The maturation of GitOps operators like ArgoCD and Flux transformed how teams managed deployments. Instead of manual kubectl commands or complex CI/CD scripts, applications were deployed and updated automatically based on Git repository state.

yaml

# ArgoCD Application definition

apiVersion: argoproj.io/v1alpha1

kind: Application

metadata:

  name: user-service

  namespace: argocd

spec:

  project: default

  source:

    repoURL: https://github.com/company/k8s-manifests

    targetRevision: HEAD

    path: applications/user-service/overlays/production

  destination:

    server: https://kubernetes.default.svc

    namespace: production

  syncPolicy:

    automated:

      prune: true

      selfHeal: true

    syncOptions:

    - CreateNamespace=true

    retry:

      limit: 2

      backoff:

        duration: 5s

        factor: 2

        maxDuration: 3m0s

The built-in Kustomize support in kubectl eliminated the need for complex templating solutions while providing powerful configuration management capabilities.

yaml

# Base kustomization.yaml

apiVersion: kustomize.config.k8s.io/v1beta1

kind: Kustomization

 

resources:

- deployment.yaml

- service.yaml

- configmap.yaml

 

images:

- name: user-service

  newTag: v1.2.3

 

# Production overlay

apiVersion: kustomize.config.k8s.io/v1beta1

kind: Kustomization

 

resources:

- ../../base

 

replicas:

- name: user-service

  count: 5

 

patchesStrategicMerge:

- production-config.yaml

 

configMapGenerator:

- name: app-config

  files:

  - application-production.properties

  behavior: replace

The integration with external secret management systems became mature enough for production use, enabling secure GitOps workflows where sensitive data wasn't stored in Git repositories.

yaml

# External Secrets Operator

apiVersion: external-secrets.io/v1beta1

kind: ExternalSecret

metadata:

  name: database-credentials

spec:

  refreshInterval: 15s

  secretStoreRef:

    name: vault-backend

    kind: SecretStore

  target:

    name: db-secret

    creationPolicy: Owner

  data:

  - secretKey: username

    remoteRef:

      key: database/production

      property: username

  - secretKey: password

    remoteRef:

      key: database/production

      property: password

As organizations adopted multiple Kubernetes clusters for different environments or regions, the tooling for managing these clusters in a GitOps manner became sophisticated.

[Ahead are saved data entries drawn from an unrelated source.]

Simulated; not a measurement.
{"formula": "Ca2MnO4", "space_group": "Cmce", "property": "magnetic ground state among collinear orders", "method": {"name": "r²SCAN+U (U = 1.7 eV on Mn)", "program": "dft", "known_error": "On oxides and halides with a U in our tests, it told rightly whether a magnet has a net moment or is an antiferromagnet in 158 of 184, missed measured ordered moments by 0.3 μB on average, and gave an order to 10 of 11 that really have none. Its competing phases and elements may have used any of our builds. Put on one zero, their energies agreed within 0.13 meV per atom in nine of ten, but about one magnetic run in fifty ended in another state."}, "notes": ["The moments are spins alone, and a site's is that within a sphere whose radius is about 0.4 of its atom's shortest bond.", "In our tests on oxides, the gap in r²SCAN with a U missed measured ones by 0.5 eV on average, and was about as often too wide as too narrow."], "caution": "Some of these results are doubtful; see the notes after them.", "structure": {"cell": {"a": 12.068, "b": 5.169, "c": 5.169}, "sites": [["Ca", "8d", 0.3514, 0, 0], ["Mn", "4a", 0, 0, 0], ["O", "8d", 0.161, 0, 0], ["O", "8f", 0, 0.2053, 0.2947]], "relaxed_in": "r²SCAN+U (U = 1.7 eV on Mn)", "starting_structure": "a calculated one from the Open Quantum Materials Database"}, "values": {"magnetic_order": "antiferromagnetic", "kind_of_order_is_decided_in_this_method": true, "net_moment_μB_per_formula_unit": 0.0, "site_moments_μB": {"Mn": [2.49, -2.49]}, "list_of_orders": [{"order": "the ground state's order (spins opposed in all of the Mn–Mn pairs at 3.66 Å, none at 5.18 Å and half at 6.57 Å)", "energy_meV_per_magnetic_atom": -30}, {"order": "spins opposed in half of the Mn–Mn pairs at 3.66 Å, all at 5.18 Å and half at 6.57 Å", "energy_meV_per_magnetic_atom": -18.0}, {"order": "spins opposed in half of the Mn–Mn pairs at 3.66 Å, half at 5.18 Å and 1/4 at 6.57 Å", "energy_meV_per_magnetic_atom": -13.5}, {"order": "spins opposed in half of the Mn–Mn pairs at 3.66 Å, half at 5.18 Å and half at 6.57 Å", "energy_meV_per_magnetic_atom": -13.3}, {"order": "parallel spins", "energy_meV_per_magnetic_atom": 0}]}, "ground_state": {"method": "r²SCAN+U", "program": "dft", "energy_above_hull_meV_per_atom": 0}, "notes_on_the_results": {"notes": ["By their coarse meshes of k-points, the list's energies can be several meV off.", "Spins are opposed in all of the Mn–Mn pairs at 3.66 Å and in none at 5.17 Å. The spins form alternating (001) layers, 2.6 Å apart. The pairs that O bridges at over 140° are Mn–O–Mn at 3.66 Å (160°), all opposed.", "This is the lowest state found from nine collinear starts. The list's distances and energies, per Mn, are from rougher runs with fewer k-points, on the structure relaxed from parallel spins. With the two compared states relaxed and with the full k-points, this state lies 34 meV per Mn below parallel spins. The list leaves out further states, from −13.1 up."]}}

0.33, "r²SCAN+rVV10": 0.25, "RPBE": 0.73}], "agreement": {"margin": 0.05, "all methods": {"on_each_member's_sign": {"agree": 2, "disagree": 0}, "on_each_pair's_order": {"agree": 0, "disagree": 0, "too_close_to_tell": 1}}, "HISS against HSE06": {"on_each_member's_sign": {"agree": 2, "disagree": 0}, "on_each_pair's_order": {"agree": 0, "disagree": 0, "too_close_to_tell": 1}, "mean_difference": -0.115, "mean_absolute_difference_as_percent_of_the_mean_size": 25.8, "mean_absolute_difference_in_changes_between_members_as_percent_of_their_mean_size": null}, "LC-ωPBE against HSE06": {"on_each_member's_sign": {"agree": 2, "disagree": 0}, "on_each_pair's_order": {"agree": 0, "disagree": 0, "too_close_to_tell": 1}, "mean_difference": -0.175, "mean_absolute_difference_as_percent_of_the_mean_size": 39.3, "mean_absolute_difference_in_changes_between_members_as_percent_of_their_mean_size": null}, "r²SCAN against HSE06": {"on_each_member's_sign": {"agree": 2, "disagree": 0}, "on_each_pair's_order": {"agree": 0, "disagree": 0, "too_close_to_tell": 1}, "mean_difference": -0.105, "mean_absolute_difference_as_percent_of_the_mean_size": 23.6, "mean_absolute_difference_in_changes_between_members_as_percent_of_their_mean_size": null}, "r²SCAN+rVV10 against HSE06": {"on_each_member's_sign": {"agree": 2, "disagree": 0}, "on_each_pair's_order": {"agree": 0, "disagree": 0, "too_close_to_tell": 1}, "mean_difference": -0.185, "mean_absolute_difference_as_percent_of_the_mean_size": 41.6, "mean_absolute_difference_in_changes_between_members_as_percent_of_their_mean_size": null}, "RPBE against HSE06": {"on_each_member's_sign": {"agree": 2, "disagree": 0}, "on_each_pair's_order": {"agree": 0, "disagree": 0, "too_close_to_tell": 1}, "mean_difference": 0.285, "mean_absolute_difference_as_percent_of_the_mean_size": 64.0, "mean_absolute_difference_in_changes_between_members_as_percent_of_their_mean_size": null}}}]}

1.704; C -2.355 -0.549 3.963; C -3.620 -1.249 4.395; O -3.861 -1.124 5.683; O -4.354 -1.866 3.631; H -2.461 0.530 4.169; H -1.515 -0.888 4.590; O 1.262 -1.468 1.115; O -1.050 -1.707 -0.440; O 1.001 -0.063 -1.248; O 1.082 1.391 1.066; O -1.189 1.001 -0.397; H -4.691 -1.584 5.922; H -3.556 -1.711 2.220; H 2.210 -1.432 0.908; H 1.197 -1.454 2.083; H -0.535 -2.529 -0.369; H -1.840 -1.819 0.132; H 0.682 1.666 1.910; H 2.003 1.150 1.265", "forms_compared_with_outer_waters": {"about": "Each is from its own search, and as DFT left it. Their free energies are by ωB97M-V and the learned potential's vibrations, and are unsure by about 10 kJ/mol.", "forms": [{"form": "[VO₂(C₃H₄O₄)(H₂O)₃]⁺", "spin": "singlet", "shape": "octahedral", "donors": {"carboxyl O of C₃H₄O₄": 1, "H₂O": 3, "O": 2}, "the_ligands'_movable_protons_are_on": {"carboxyl O": 2}, "free_energy_kJ_per_mol": 0}, {"form": "[VO(C₃H₄O₄)(OH)₂(H₂O)₂]⁺", "spin": "singlet", "shape": "octahedral", "donors": {"carboxyl O of C₃H₄O₄": 1, "H₂O": 2, "O": 1, "OH": 2}, "the_ligands'_movable_protons_are_on": {"carboxyl O": 2}, "free_energy_kJ_per_mol": 16}]}, "its_clusters_with_outer_waters": [{"hydrogen_bonds_given_to_the_outer_waters": 6, "hydrogen_bonds_taken_from_them": 4, "ωB97M-V_charge_on_them_e": 0.46, "B3LYP-D4_bonds_to_the_centre_Å": {"carboxyl O of C₃H₄O₄": [2.282], "O": [1.61, 1.617], "H₂O": [1.988, 2.061, 2.245]}, "ωB97M-V_chemical_potential_less_that_with_no_outer_waters_kJ_per_mol": -27.0}], "the_first_cluster's_B3LYP-D4_atoms_Å": "V 0.000 0.000 0.000; O -1.006 -0.329 2.022; C -2.110 -0.711 2.389; O -2.948 -1.261 1.540; C -2.534 -0.543 3.829; C -3.856 -1.158 4.232; O -4.114 -1.070 5.495; O -4.609 -1.684 3.397; H -2.583 0.541 4.030; H -1.731 -0.927 4.477; O 1.273 -1.409 1.198; O -1.057 -1.703 -0.482; O 0.934 -0.104 -1.307; O 1.096 1.344 0.972; O -1.212 1.010 -0.352; H -5.041 -1.494 5.798; H -3.782 -1.541 2.042; H 2.210 -1.435 0.880; H 1.326 -1.139 2.149; H -0.548 -2.559 -0.397; H -1.878 -1.797 0.039; H 0.814 1.587 1.906; H 2.104 1.227 0.959; O 3.682 1.097 0.954; H 3.842 0.174 0.657; H 3.870 1.101 1.921; O -7.254 -2.521 3.810; H -6.337 -2.288 3.549; H -7.364 -3.449 3.551; O 3.773 1.179 3.711; H 3.063 0.507 3.855; H 4.525 0.898 4.254; O 1.544 -0.429 3.763; H 1.284 -0.964 4.529; H 0.931 0.341 3.750; O -2.017 2.630 1.960; H -2.135 3.535 1.636; H -1.800 2.105 1.162; O -6.278 -2.021 6.315; H -6.099 -2.848 6.828; H -6.783 -2.297 5.511; O 2.399 3.571 4.091; H 2.465 3.874 5.009; H 2.977 2.774 4.041; O 0.591 -3.738 -0.098; H 0.321 -4.595 0.266; H 0.929 -3.205 0.653; O -5.709 -4.247 7.804; H -5.204 -4.916 7.315; H -6.500 -4.717 8.114; O 2.347 -2.474 -1.980; H 1.841 -1.637 -1.918; H 1.794 -3.104 -1.475; O 3.804 -1.566 0.151; H 4.391 -2.232 0.537; H 3.446 -1.960 -0.685; O 0.271 1.999 3.387; H -0.570 2.383 3.049; H 0.870 2.724 3.684"}], "run_times": ["a search by a learned potential (OrbMol-v2, with a cheap continuum), with single points by B3LYP-D4 in C-PCM water in PySCF, 3 runs (3 to 15 atoms): 18 to 197 s each on 8 vCPUs (AMD EPYC).", "relaxation of the likeliest forms by B3LYP-D4 in C-PCM water, in PySCF, 4 runs (15 to 23 atoms): 231 to 1,000 s each on 8 vCPUs (AMD EPYC, Intel Xeon).", "a search by a learned potential (OrbMol-v2, with a cheap continuum), with single points and forces by B3LYP-D4 in C-PCM water in PySCF, 2 runs (11 to 18 atoms): 156 to 190 s each on 8 vCPUs (AMD EPYC).", "relaxation of the likeliest forms by B3LYP-D4 in C-PCM water, in PySCF, 3 runs (3 to 11 atoms): 17 to 144 s each on 4 vCPUs (AMD EPYC).", "vibrations by B3LYP-D4 in C-PCM water, in PySCF, 5 runs (3 to 12 atoms): 5 to 285 s each on 4 vCPUs (AMD EPYC).", "def2-TZVPD single points in PySCF, in four functionals in SMD water, and in ωB97M-V also in C-PCM and a vacuum, 21 runs (3 to 23 atoms): 11 to 1,467 s each on 4 vCPUs (AMD EPYC, Intel Xeon).", "vibrations by B3LYP-D4 in C-PCM water, in PySCF, 4 runs (15 to 23 atoms): 190 to 567 s each on 16 vCPUs (AMD EPYC).", "a search for forms with more bound waters by a learned potential (OrbMol-v2, with a cheap continuum), with single points by B3LYP-D4 in C-PCM water in PySCF, 2 runs (18 to 26 atoms): 81 to 123 s each on 8 vCPUs (AMD EPYC).", "a search of outer waters by a learned potential (OrbMol-v2, with a cheap continuum), 11 runs (47 to 59 atoms): 616 to 1,351 s each on 32 vCPUs (AMD EPYC, Intel Xeon).", "relaxation with outer waters by B3LYP-D4 in C-PCM water, in PySCF, 16 runs (47 to 59 atoms): 398 to 1,935 s each on 16 vCPUs (AMD EPYC, Intel Xeon).", "a search of outer waters by a learned potential (OrbMol-v2, with a cheap continuum), with a closed-shell stand-in for the centre, 5 runs (51 to 59 atoms): 769 to 1,628 s each on 32 vCPUs (AMD EPYC, Intel Xeon).", "vibrations with outer waters by B3LYP-D4 in C-PCM water, in PySCF, 12 runs (47 to 59 atoms): 1,584 to 2,829 s each on 32 vCPUs (AMD EPYC, Intel Xeon).", "def2-TZVPD single points in PySCF, in three functionals in SMD water, 9 runs (47 to 51 atoms): 655 to 1,316 s each on 16 vCPUs (AMD EPYC, Intel Xeon).", "a search by a learned potential (OrbMol-v2, with a cheap continuum), with single points by B3LYP-D4 in C-PCM water in PySCF (23 atoms): 445 s on 16 vCPUs (AMD EPYC).", "a search by a learned potential (OrbMol-v2, with a cheap continuum), with single points and forces by B3LYP-D4 in C-PCM water in PySCF, 2 runs (23 to 26 atoms): 556 to 655 s each on 16 vCPUs (AMD EPYC).", "def2-TZVPD single points in PySCF, in three functionals in SMD water, 2 runs (59 atoms): 1,085 to 1,209 s each on 32 vCPUs (AMD EPYC)."]}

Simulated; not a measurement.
{"subject": "A step of wet etching: the Si–N bond of SiF–NH at a corner of the cage Si₄(NH)₆, whose other corners bear H, attacked in water by OH⁻, with 3 further water molecules", "context": "The cluster is a free molecule that stands for one site of silicon nitride, with no lattice to hold it. The etchant is met in TMAH, KOH and ammonia baths. Clusters and etchants are crossed systematically, so this needn't be a workable etch, and one step's rate isn't a film's etch rate.", "cluster_smiles": "F[Si:1]12N[SiH]3N[SiH](N[SiH](N3)[NH:2]1)N2", "etchant_smiles": "[OH-:3]", "numbered_atoms": "1 is the centre, 2 leaves it, and 3 or an atom like it attacks. Protons on N, O, S and halogens are free to move, so the names are of the starting forms.", "total_charge": -1, "method": {"search": "A learned potential (OrbMol-v2), with a correction for the solvent that we fitted to DFT, searched at random for the complexes, intermediates and saddles, with protons passing directly or by way of the other molecules. It kept only paths on which the named etchant breaks the named bond, though a water may bind the centre too, and which leave the cluster's other bonds whole. So an attack by another of the molecules, on another bond or on a capping group may be faster. Most of that search ran on a quicker network that we taught to copy the potential, which then refined the lowest. All structures are closed shells, so no path by way of radicals, or of the solid's own electrons and holes, was searched.", "structures_and_vibrations": "B3LYP-D4 in PySCF, in a C-PCM continuum of water with SMD's radii (but at least 2 Å for metals), then converged the lowest candidates, followed each saddle downhill to both its ends by relaxations in short steps, and gave the vibrations, by differences of its forces. Its basis is def2-SVP on H to F, and def2-TZVP on heavier atoms without the main groups' f functions, with diffuse functions on N, chalcogens and halogens. Every structure, vibration and energy here is from DFT or beyond. B3LYP-D4 can misjudge two unlike saddles by 30 kJ/mol against ωB97M-V, so one that it passed over may be lower in that method.", "energies": "Final energies are single points by PySCF, in the def2-TZVPD basis with density fitting, in SMD's continuum of water at 25 °C, with SMD18's radii for Br and I and at least 2 Å for each metal. Elements past Kr have def2's scalar-relativistic core potentials, and there is no other relativity, no spin–orbit coupling and no counterpoise correction. The second continuum is C-PCM, with 1.2 times the van der Waals radii (1.32 Å for H, and at least 2.4 Å for metals) and no surface tensions. The values in a vacuum are on the same structures. There most ions with two or more negative charges don't bind their last electrons, which only the basis holds in. CCSD(T) is a composite estimate of its basis limit in a vacuum, with ωB97M-V's solvation energy added: Hartree–Fock in quadruple zeta, MP2's correlation extrapolated from triple and quadruple zeta (both by PySCF), and Psi4's DLPNO-CCSD(T) less its local MP2 in triple zeta, with its normal cut-offs, but for a tight one on pairs and looser ones on triples. The bases are jun-cc-pV(n+d)Z for H, B to F and Al to Cl, cc-pwCVnZ for the d block, and aug-cc-pwCVnZ less its highest diffuse shell for the heavier p block, with core potentials from Cu on. The d block's outer cores and the heavier p block's d shells are correlated, and other cores are frozen. On 14 small reactions of ours, the local approximation was 0.014 eV (0.6% of their mean size) from canonical CCSD(T) on average, and at most 0.04 eV (3%), and bound every complex a little too weakly.", "charges_and_bond_orders": "Charges, Wiberg's bond orders (both in intrinsic atomic orbitals) and frontier levels are ωB97M-V's in SMD. Atoms are numbered by their lines in that point's own structure, and angles are in degrees.", "free_energies": "A free energy adds to each method's energy the zero-point and thermal terms of a rigid rotor and harmonic oscillator, with Grimme's free-rotor entropy for soft modes, at 1 mol/L. Each state is the lowest arrangement that was found for it, with no symmetry number or entropy of conformers, so values are for one bond. Changes of conformer and of hydrogen bonds, the moves of protons away from an intermediate's centre or within the reactants' and products' complexes, and a metal's uptake of water are all taken to be fast.", "barriers_and_rates": "The barrier is the largest rise in free energy along the path, from the separate reactants, their complex, or any intermediate that is reached before that rise's top. B3LYP-D4, with estimated thermal terms, judges which minima off the path are so reached, and in a few cases in 1,000 a near tie there changes the barrier by 10 to 40 kJ/mol. Rates are Eyring's, with no tunnelling or recrossing. The continuum is that of pure water at 25 °C at every temperature, which is a rough stand-in for a hot or concentrated bath, and its own entropy is counted in the energy. Bringing molecules together costs a gas's entropy here, so a barrier from the separate reactants probably grows too fast with temperature, by roughly 15 kJ/mol in 100 K, and these rates give no reliable activation energy."}, "known_errors": "These calculations missed their check against measurements, in every method. On 31 measured rates of molecules in water, ωB97M-V's barriers are 14 kJ/mol (18%) off on average, which is over a hundredfold in rate. It orders 50 of 53 clearly different pairs of molecules' rates rightly, but its differences are about as far off as the measured ones are large. Against 19 etch rates of Si, Ge and their compounds, each taken as one site's barrier, it's 29 kJ/mol (31%) off, 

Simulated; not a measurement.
{"formula": "In4AsP3", "space_group": "Amm2", "property": "Seebeck coefficient against doping and temperature", "of": {"carriers": "holes"}, "method": {"name": "Boltzmann equation at a constant relaxation time, on HSE06's bands with spin–orbit coupling, as our own script fitted them to its levels and r²SCAN's", "program": "The DFT code and BoltzTraP2 26.3.1", "known_error": "In our tests on 16 doped crystals with gaps under 1 eV in r²SCAN, it missed 66 measured coefficients by 20 μV/K in the median, and nine in ten by under 70."}, "notes": ["BoltzTraP2 interpolated the bands from 268 k-points that symmetry leaves distinct, and misses further points near the edges by about 2 meV.", "Each mass is that of one parabolic band with as many holes and the same conductivity or Seebeck coefficient.", "The values without an axis are for grains of all orientations side by side.", "While one sign of carrier conducts, the coefficient depends on how the relaxation time changes with energy, and not on its length. The second set of values has scattering in proportion to the density of states, which in doped crystals missed measurements by more, nearly always falling short, and sometimes had the wrong sign.", "Doping only moves the Fermi level in the static crystal's bands, which is crude at 10²¹ per cm³. Phonon drag and polarons are left out, and whether the crystal can be so doped or so heated isn't calculated."], "caution": "Some of these results are doubtful; see the notes after them.", "structure": {"cell": {"a": 4.195, "b": 8.392, "c": 11.87}, "sites": [["In", "2a", 0, 0, 0], ["In", "2a", 0, 0, 0.4955], ["In", "4e", 0.5, 0.2456, 0.2438], ["As", "2b", 0.5, 0, 0.8704], ["P", "2b", 0.5, 0, 0.371], ["P", "4d", 0, 0.2493, 0.6208]], "relaxed_in": "r²SCAN+rVV10", "starting_structure": "a calculated one from the Materials Project"}, "values": {"net_doping_per_cm3": [1e+18, 1e+19, 1e+20, 1e+21], "seebeck_coefficient_microvolt_per_K": {"300 K": [451, 264, 119, 42], "600 K": [580, 384, 206, 79], "900 K": [648, 454, 265, 109]}, "seebeck_coefficient_with_scattering_by_density_of_states_microvolt_per_K": {"300 K": [342, 168, 61, 20], "600 K": [478, 285, 126, 40], "900 K": [435, 358, 180, 61]}, "seebeck_coefficient_by_axis_microvolt_per_K": {"a": {"300 K": [430, 247, 113, 40], "600 K": [567, 372, 198, 76], "900 K": [639, 445, 258, 106]}, "b": {"300 K": [481, 288, 127, 45], "600 K": [596, 399, 215, 83], "900 K": [658, 465, 274, 114]}, "c": {"300 K": [459, 270, 120, 42], "600 K": [583, 387, 208, 78], "900 K": [649, 455, 266, 108]}}, "conductivity_over_relaxation_time_1e18_per_ohm_m_s": {"300 K": [0.059, 0.58, 5.2, 49], "600 K": [0.053, 0.53, 5.1, 48], "900 K": [0.051, 0.5, 5.0, 46]}, "conductivity_over_relaxation_time_by_axis_1e18_per_ohm_m_s": {"a": {"300 K": [0.083, 0.77, 6.3, 52], "600 K": [0.065, 0.64, 6.0, 51], "900 K": [0.059, 0.58, 5.6, 50]}, "b": {"300 K": [0.041, 0.42, 4.4, 45], "600 K": [0.043, 0.43, 4.4, 44], "900 K": [0.044, 0.44, 4.4, 43]}, "c": {"300 K": [0.055, 0.54, 5.1, 48], "600 K": [0.051, 0.51, 5.0, 47], "900 K": [0.05, 0.49, 4.9, 45]}}, "undoped_seebeck_coefficient_microvolt_per_K": {"600 K": -638, "900 K": -403}, "undoped_seebeck_coefficient_with_scattering_by_density_of_states_microvolt_per_K": {"600 K": -876, "900 K": -575}, "undoped_seebeck_coefficient_by_axis_microvolt_per_K": {"a": {"600 K": -583, "900 K": -373}, "b": {"600 K": -688, "900 K": -429}, "c": {"600 K": -647, "900 K": -408}}, "undoped_conductivity_over_relaxation_time_1e18_per_ohm_m_s": {"600 K": 0.00011, "900 K": 0.0067}, "undoped_conductivity_over_relaxation_time_by_axis_1e18_per_ohm_m_s": {"a": {"600 K": 0.00012, "900 K": 0.0068}, "b": {"600 K": 0.00011, "900 K": 0.0065}, "c": {"600 K": 0.00011, "900 K": 0.0066}}, "undoped_carriers_of_each_sign_per_cm3": {"600 K": 300000000000000.0, "900 K": 2e+16}, "fermi_level_below_the_valence_band_top_eV": {"300 K": [-0.06, 0.0, 0.1, 0.33], "600 K": [-0.19, -0.07, 0.07, 0.32], "900 K": [-0.36, -0.18, 0.02, 0.31]}, "conductivity_mass_in_electron_masses": {"300 K": [0.47, 0.49, 0.54, 0.58], "600 K": [0.53, 0.53, 0.55, 0.59], "900 K": [0.56, 0.56, 0.57, 0.61]}, "seebeck_mass_in_electron_masses": {"300 K": [0.72, 0.76, 0.96, 1.4], "600 K": [0.98, 0.99, 1.1, 1.4], "900 K": [1.1, 1.1, 1.2, 1.3]}, "highest_power_factor_over_relaxation_time_1e10_W_per_m_K2_s": {"300 K": 9.0, "600 K": 31, "900 K": 56}, "doping_at_that_power_factor_per_cm3": {"300 K": 6e+20, "600 K": 6e+20, "900 K": 7e+20}, "seebeck_coefficient_at_that_power_factor_microvolt_per_K": {"300 K": 55, "600 K": 100, "900 K": 127}, "with_a_coefficient_of_at_least_100_microvolt_per_K": {"highest_power_factor_over_relaxation_time_1e10_W_per_m_K2_s": {"300 K": 8.0}, "doping_at_that_power_factor_per_cm3": {"300 K": 2e+20}, "seebeck_coefficient_at_that_power_factor_microvolt_per_K": {"300 K": 101}}, "gap_of_these_bands_eV": 1.06}, "ground_state": {"method": "r²SCAN+rVV10", "program": "dft", "energy_above_hull_meV_per_atom": 4, "magnetic_order": "none"}, "notes_on_the_results": {"notes": ["The bands are r²SCAN's, corrected by a fit to HSE06's own levels at 42 k-points. Near the edges the fit misses a point that is left out of it by about 3 meV, on average.", "The bands have a gap of 1.06 eV, against a gap of 0.75 eV in r²SCAN with spin–orbit coupling.", "Within 0.3 eV of their top, the valence bands have maxima at Γ (one valley), at Γ (one valley, 0.03 eV lower) and at Γ (one valley, 0.23 eV lower).", "The undoped values hang on the gap, and the coefficient above all on the assumption that electrons and holes have the same relaxation time. At 600 and 900 K they hold only for a perfect crystal, since a real one's defects can outnumber so few carriers. At 600 K the coefficient can be tens of μV/K off, since the sums count no state over 18 kT from the Fermi level. At 300 K the gap is too wide for the sums to give them.", "The highest power factor is sought among the dopings of 10¹⁷ to 10²¹ per cm³ that give the coefficient the carriers' own sign, and leave the Fermi level within 0.5 eV of the gap. At 300 K its coefficient is under 100 μV/K in size, so the carriers' own conduction of heat would leave a poor thermoelectric.", "The remaining notes are on the crystal's structure and ground state.", "At its size, the gap in r²SCAN+rVV10 is typically 20 to 40% too narrow, by our tests, and can be under half the real one."]}, "run_times": {"this_property": ["r²SCAN single point, 2 runs (8 atoms): 9 s (54 k-points) and 14 s (225 k-points) on 4 vCPUs (AMD EPYC).", "r²SCAN single point with band energies (8 atoms, 120 k-points, bands at 124 k-points): 11 s on 16 vCPUs (AMD EPYC).", "r²SCAN single point with band energies (8 atoms, 120 k-points, bands at 4 k-points): 10 s on 4 vCPUs (AMD EPYC).", "r²SCAN+SOC single point with band energies, 6 runs (8 atoms, 96 k-points): from 10 s (bands at 21 k-points) to 38 s (bands at 123 k-points) on 16 vCPUs (AMD EPYC), summing to 1.9 min.", "Gaussian-process model of a hybrid's correction to the bands, 3 runs: 2 to 3 s each on 4 vCPUs (AMD EPYC), summing to 8 s.", "HSE06+SOC single point with band energies, 2 runs (8 atoms, 45 k-points, light settings): 2.6 min (bands at 12 k-points) and 3.5 min (bands at 18 k-points) on 16 vCPUs (AMD EPYC).", "BoltzTraP2, band interpolation and Boltzmann transport (8 atoms, 18 bands, 268 irreducible k-points): 32 s on 4 vCPUs (AMD EPYC).", "BoltzTraP2, band interpolation and search for valleys (8 atoms, 18 bands, 268 irreducible k-points): 21 s on 4 vCPUs (AMD EPYC).", "Together these used 2.3 vCPU-hours."]}}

GitOps became essential for remote teams because it provided complete auditability and self-service capabilities. Developers could deploy applications by creating pull requests, operations teams could review changes asynchronously, and everyone could see the complete deployment history.

The declarative nature of GitOps meant that infrastructure drift became impossible—the cluster state always matched what was declared in Git. This was particularly valuable when team members were working across different time zones and couldn't easily coordinate manual changes.

GitOps forced organizations to treat infrastructure changes with the same rigor as application code changes. Code reviews, testing, and approval workflows became standard for infrastructure changes, leading to more reliable and secure deployments.

I worked with a team that was struggling with deployment coordination across US and European team members. Before GitOps, deployments required real-time coordination and often failed due to miscommunication. After implementing ArgoCD with a GitOps workflow, deployments became self-service and automatic. The European team could make changes during their day, the US team could review them during their day, and deployments happened automatically without anyone needing to be online simultaneously.

The relief on everyone's faces when they realized they could deploy reliably without complex coordination was unforgettable. GitOps didn't just solve a technical problem—it solved a human collaboration problem.